He wouldn’t go so far as to predict a 2016 playoff appearance, but Robin Ventura is pleased with recent upgrades to the White Sox roster.

Ten months after he opened spring training with the suggestion his 2015 club was postseason worthy, the White Sox manager said Thursday he likes the additions of infielders Todd Frazier and Brett Lawrie. Both were traded for in an eight-day span in which the White Sox have dramatically overhauled their infield. Those additions came on the heels of the signings of catchers Alex Avila and Dioner Navarro.

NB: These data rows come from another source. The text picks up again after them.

Computed values

formula, symmetry, functional, B_0 [GPa]
In6AlGaAs8, Amm2, MACE-MPA-0 (machine-learned potential), 56
MgAgZn2Te4, "Ama2, No. 40", PET-MAD-S 1.6 (machine-learned potential), 42
Pt3Cu2Al, "Cmmm, No. 65", r2SCAN, 212
Pt3BiSb2, "Cmcm, No. 63", MACE-MPA-0 (machine-learned potential), 117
DFT results

compound & symmetry & case & theory & calculated bandgap energy [eV] & experiment \\
\hline
Zr2CN & P4/mmm, no. 123 & -1.5% biaxial strain in the (100) plane & PBEsol+SOC & 0.00 & - \\
anatase titanium dioxide & I4_1/amd, no. 141 & +2% uniaxial strain along [001] & HSE06 & 3.72 & unstrained TiO2 (anatase, I41/amd): band gap = 3.2 eV \\
In4ScAlN6 & P3m1, no. 156 & - & PBEsol & 0.69 & - \\
lithium bismuthate & R-3c, no. 167 & on the lattice of LiNbO3 & PBE0@PBE & 3.19 & unstrained LiBiO3 (Pccn): optical gap = 1.7 eV (diffuse reflectance) \\
Ag2Cu3Se4 & P-43m, no. 215 & - & LDA & 0.00 & - \\
beta-gallium selenide & P6_3/mmc, no. 194 & - & HSE06@PBE & 1.60 & band gap = 1.98 eV (295 K, optical absorption) \\
antimony sulfobromide & Pnma, no. 62 & - & PBE+D3 & 1.60 & band gap = 2.22 eV \\
ScAlN2 & P3m1, no. 156 & on the lattice of InAlN2 & PBE & 2.90 & - \\
In4SSe2Te3 & - & ultrathin sheet, on the lattice of Sb4SSe2Te3 & HSE06@PBE & 0.84 & - \\
Au3Cu5Sb8 & P-3m1 & -1% biaxial strain in the (0001) plane & r²SCAN & 0.00 & - \\
Zn5Se4Te & I-4m2 & - & LDA & 0.98 & - \\
SnSi2 & P3m1, no. 156 & -3.6% biaxial strain in the (0001) plane, other dimensions held & PBEsol & 0.00 & - \\
SnGeO4 & Cmmm, no. 65 & +0.75% shear strain between [010] and [001] & GLLB-SC & 2.42 & - \\
calcite-type indium borate & - & - & RPBE+U & 3.09 & band gap = 5.4 eV (powder) \\
YScIn2N4 & Cm, no. 8 & +4.5% shear strain between [001] and [010] & GW (G0W0@PBE) & 1.66 & - \\
HgBa2CuO4 & P4/mmm & - & revTPSS & 0.00 & - \\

Compound, Space group, Case, Theory, Remark, Result, measured
Ag3AsSe4, I-42m, -, r2SCAN, -, unit cell dimension a 6.009 Å; cell length c 11.57 Å, -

Even though fangraphs.com’s early projections have the teams’ four newest players providing 8.1 Wins Above Replacement, a significant increase over last season, Ventura wouldn’t go overboard with any White Sox predictions.

“We’re improved, definitely,” Ventura said on a conference call. “We’re also in the division that has the World Series champion. We know it’s a tough division. Everyone in that division is getting better and this is our way to improve and make ourselves a viable candidate, so we’re much improved from last year. Just look at the people that we got. And again, you’re going to have to play to be able to make an impact and make it happen because it doesn’t happen on paper.”

[MORE WHITE SOX: Rick Hahn: White Sox to stay 'aggressive on numerous fronts']

Until they can prove it on the field, the White Sox only have projections and scouting reports upon which to base their moves.

So far, the White Sox have done well in that arena.

A number of scouts and a National League executive praised the White Sox on Wednesday for their acquisition of Frazier, even though they had to part with three major league ready (or close to) players, including outfielder Trayce Thompson.

Responses ranged from “love Frazier” to “fantastic” to “real good deal for Sox.”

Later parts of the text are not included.